_What to produce_
Check each statement below against the minutes of the DBnomics Technical Committee meeting, answering yes or no and quoting the exact words that decide the matter.
1. Access to Destatis tables through the API costs 500€ per year.
2. The developer has the last word on whether web pages for categories should be stored.
3. The committee decided to keep README.md in the files tree.

DBnomics Technical Committee meeting

September 29, 2017 16:00-17:00

Attendees

Christophe Benz, DBnomics Thomas Brand, Cepremap Michel Juillard, Banque de France Julien Lasselot, Banque de France Constance de Quatrebarbes, DBnomics Johan Richer, DBnomics

Meeting preparations

Outstanding issues

Decisions or propositions of solutions

Can we factorize code for Excel file parsing?

The developer has the last word on this issue. Not a matter treated during Analysis.

ONS

To be discussed during the next Technical Committee

Destatis

API : 50€ per year to get access to tables ; 500€ to get access to linear files. Metadata not guaranteed in English. Questions: do we want to spend this kind of money and in the end have a segment of the database in German? Decisions:

Look into the feasability of using just the website (scraping)
Contact Destatis to know exactly what we get access to by paying 500€ per year.

What to do with missing and unknown values?

Problem: How do the API know which value should be interpreted as missing or unknown? Propositions:

Store in the metadata of a series the values that should be interpreted as 'missing' or 'unknown (e.g. NaN, N/A, Null, -1, 9999, etc.)
Keep as is (period and symbol of value)
Convert to a standard value for unknown (e.g. NaN)
Give value of your choice
Remove the value missing

Should we store web pages for categories?

To be decided fetcher by fetcher. The developer has the last word on this issue. Mettre en dur les informations ou les extraire du source (HTML ou fichier).

Should we use a numbering for `categories_code` like AMECO or let each fetcher choose?

Take number given by provider if existing, or make up one or use label slug.

Do users read the JSON repositories ?

The answer is mainly no, and we shouldn't take care of the presentation for now.

Decisions:

abandon README.md in the files tree
when directory names (category, dataset and series) are too long, go to the simpler solution: if shortening them is harder than using codes, use codes

How to standardize `observations.tsv` file header (`YEAR\t???`)?

The header up to the developer for now.

Dimensions order

Is it relevant to store an order for dimensions (ie dataset.json property dimension_keys)?Or should we forget about it and display dimensions by lexicographic order in the UI?

Keep the order of dimensions. When a key exist is in series, use the same order in the key. If not, add most significant dimensions first. The order of dimensions should always be the order of the key. A last possibility is to have no specific dimension order.

17 09 29

_Information provided_
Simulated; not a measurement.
{"formula": "Cd2Sn2AsP3", "space_group": "C2", "property": "shifts of the vibrations at Γ with pressure", "method": {"name": "harmonic modes at Γ, from force constants by displacements in r²SCAN+rVV10, in cells with 2% less and more volume, with the shape and atoms relaxed", "program": "The DFT code, with our own scripts for the modes and their slopes", "known_error": "In our tests on 14 insulators without moments, half of 62 measured slopes, all under 10 cm⁻¹ per GPa, were met within 0.4, and nine in ten within 1.1."}, "notes": ["A Grüneisen parameter is −d ln ν/d ln V, and a slope is that times the frequency over the bulk modulus, both at zero pressure and 0 K.", "In our tests, two codes' Grüneisen parameters differed by up to 0.15 for lines above 170 cm⁻¹, and mostly by up to 0.4 for those from 90 to 150, and none under 90 was compared. For a line near 90 cm⁻¹ that pressure softens fast, they were −5.9 and −4.4.", "Polar modes are taken at their transverse frequencies.", "The cell's angles change too, so the axes' changes needn't add up to the volume's.", "The values leave out spin–orbit coupling."], "caution": "The crystal's structure or ground state is in some doubt; see the notes after the results.", "values": {"highest_mode_slope_cm-1_per_GPa": 7.0, "highest_mode_gruneisen_parameter": 1.34, "least_gruneisen_parameter_of_modes_from_50_cm-1": -2.2, "modes": [{"frequency_cm-1": 52, "symmetry": "B", "allowed_in": "Raman and infrared", "gruneisen_parameter": -2.2, "slope_cm-1_per_GPa": -1.8, "kinetic_energy_and_motion": "Cd 65%, Sn 17%"}, {"frequency_cm-1": 54, "symmetry": "A", "allowed_in": "Raman and infrared", "gruneisen_parameter": -2.0, "slope_cm-1_per_GPa": -1.6, "kinetic_energy_and_motion": "Cd 68%"}, {"frequency_cm-1": 71, "symmetry": "B", "allowed_in": "Raman and infrared", "gruneisen_parameter": -0.2, "slope_cm-1_per_GPa": -0.2, "kinetic_energy_and_motion": "Cd 51%, Sn 37%"}, {"frequency_cm-1": 74, "symmetry": "A", "allowed_in": "Raman and infrared", "gruneisen_parameter": 0.0, "slope_cm-1_per_GPa": 0.0, "kinetic_energy_and_motion": "Cd 68%, Sn 22%"}, {"frequency_cm-1": 87, "symmetry": "B", "allowed_in": "Raman and infrared", "gruneisen_parameter": -0.2, "slope_cm-1_per_GPa": -0.2, "kinetic_energy_and_motion": "Sn 55%, Cd 24%"}, {"frequency_cm-1": 92, "symmetry": "A", "allowed_in": "Raman and infrared", "gruneisen_parameter": -0.1, "slope_cm-1_per_GPa": -0.1, "kinetic_energy_and_motion": "Sn 61%, Cd 27%"}, {"frequency_cm-1": 142, "symmetry": "A", "allowed_in": "Raman and infrared", "gruneisen_parameter": 1.3, "slope_cm-1_per_GPa": 2.8, "kinetic_energy_and_motion": "Cd 54%, Sn 39%"}, {"frequency_cm-1": 146, "symmetry": "B", "allowed_in": "Raman and infrared", "gruneisen_parameter": 1.4, "slope_cm-1_per_GPa": 3.1, "kinetic_energy_and_motion": "Sn 50%, Cd 47%"}, {"frequency_cm-1": 171, "symmetry": "A", "allowed_in": "Raman and infrared", "gruneisen_parameter": 0.95, "slope_cm-1_per_GPa": 2.5, "kinetic_energy_and_motion": "Sn 67%, Cd 29%"}, {"frequency_cm-1": 194, "symmetry": "B", "allowed_in": "Raman and infrared", "gruneisen_parameter": 1.52, "slope_cm-1_per_GPa": 4.5, "kinetic_energy_and_motion": "As 76%, Cd 22%"}, {"frequency_cm-1": 216, "symmetry": "A", "allowed_in": "Raman and infrared", "gruneisen_parameter": 1.33, "slope_cm-1_per_GPa": 4.4, "kinetic_energy_and_motion": "As 67%, Sn 27%"}, {"frequency_cm-1": 226, "symmetry": "B", "allowed_in": "Raman and infrared", "gruneisen_parameter": 1.31, "slope_cm-1_per_GPa": 4.5, "kinetic_energy_and_motion": "As 69%, Sn 27%"}, {"frequency_cm-1": 277, "symmetry": "A", "allowed_in": "Raman and infrared", "gruneisen_parameter": 1.58, "slope_cm-1_per_GPa": 6.7, "kinetic_energy_and_motion": "P 85%; stretches Cd–P"}, {"frequency_cm-1": 280, "symmetry": "B", "allowed_in": "Raman and infrared", "gruneisen_parameter": 1.34, "slope_cm-1_per_GPa": 5.8, "kinetic_energy_and_motion": "P 87%; stretches Cd–P"}, {"frequency_cm-1": 284, "symmetry": "B", "allowed_in": "Raman and infrared", "gruneisen_parameter": 1.36, "slope_cm-1_per_GPa": 6.0, "kinetic_energy_and_motion": "P 92%; stretches Cd–P"}, {"frequency_cm-1": 300, "symmetry": "A", "allowed_in": "Raman and infrared", "gruneisen_parameter": 1.34, "slope_cm-1_per_GPa": 6.2, "kinetic_energy_and_motion": "P 91%; stretches Sn–P and Cd–P"}, {"frequency_cm-1": 308, "symmetry": "B", "allowed_in": "Raman and infrared", "gruneisen_parameter": 1.44, "slope_cm-1_per_GPa": 6.8, "kinetic_energy_and_motion": "P 81%, Sn 16%; stretches Sn–P and Cd–P"}, {"frequency_cm-1": 328, "symmetry": "A", "allowed_in": "Raman and infrared", "gruneisen_parameter": 1.37, "slope_cm-1_per_GPa": 6.9, "kinetic_energy_and_motion": "P 86%; stretches Sn–P"}, {"frequency_cm-1": 329, "symmetry": "B", "allowed_in": "Raman and infrared", "gruneisen_parameter": 1.37, "slope_cm-1_per_GPa": 6.9, "kinetic_energy_and_motion": "P 95%; stretches Sn–P"}, {"frequency_cm-1": 332, "symmetry": "A", "allowed_in": "Raman and infrared", "gruneisen_parameter": 1.38, "slope_cm-1_per_GPa": 7.1, "kinetic_energy_and_motion": "P 87%; stretches Sn–P"}, {"frequency_cm-1": 342, "symmetry": "B", "allowed_in": "Raman and infrared", "gruneisen_parameter": 1.34, "slope_cm-1_per_GPa": 7.0, "kinetic_energy_and_motion": "P 86%; stretches Sn–P"}], "bulk_modulus_GPa": 65, "percent_change_of_axes_for_1_percent_of_volume": {"a": 0.34, "b": 0.33, "c": 0.32}}, "structure": {"cell": {"a": 13.079, "b": 5.939, "c": 5.977, "beta": 116.97}, "sites": [["Cd", "4c", 0.1297, 0, 0.8697], ["Sn", "4c", 0.1256, 0.511, 0.3785], ["As", "2a", 0, 0.2561, 0], ["P", "2b", 0, 0.751, 0.5], ["P", "4c", 0.2505, 0.2596, 0.7409]], "relaxed_in": "r²SCAN+rVV10", "starting_structure": "a calculated one from the Open Quantum Materials Database"}, "ground_state": {"method": "r²SCAN+rVV10", "program": "dft", "energy_above_hull_meV_per_atom": 2, "magnetic_order": "none"}, "notes_on_the_results": {"notes": ["A separate calculation of its harmonic spectrum, by frozen waves, found no imaginary mode at its own wavevectors.", "The remaining notes are on the crystal's structure and ground state.", "At its size, the gap in r²SCAN+rVV10 is typically 20 to 40% too narrow, by our tests, and can be under half the real one."]}, "run_times": {"this_property": ["r²SCAN+rVV10 relaxation in a fixed cell, 7 runs (8 atoms, 200 k-points): from 21 s (4 steps) to 37 s (5 steps) on 16 vCPUs, summing to 3.2 min.", "r²SCAN+rVV10 finite-difference Γ-point phonons with their ground state, 4 runs (8 atoms): from 3.0 min (200 k-points) to 15 min (720 k-points) on 16 vCPUs (Intel Xeon), summing to 40 min.", "Together these used 12 vCPU-hours."]}}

_Answer area_
1. No: "50€ per year to get access to tables"
2. Yes: "To be decided fetcher by fetcher. The developer has the last word on this issue."
3. No: "abandon README.md in the files tree"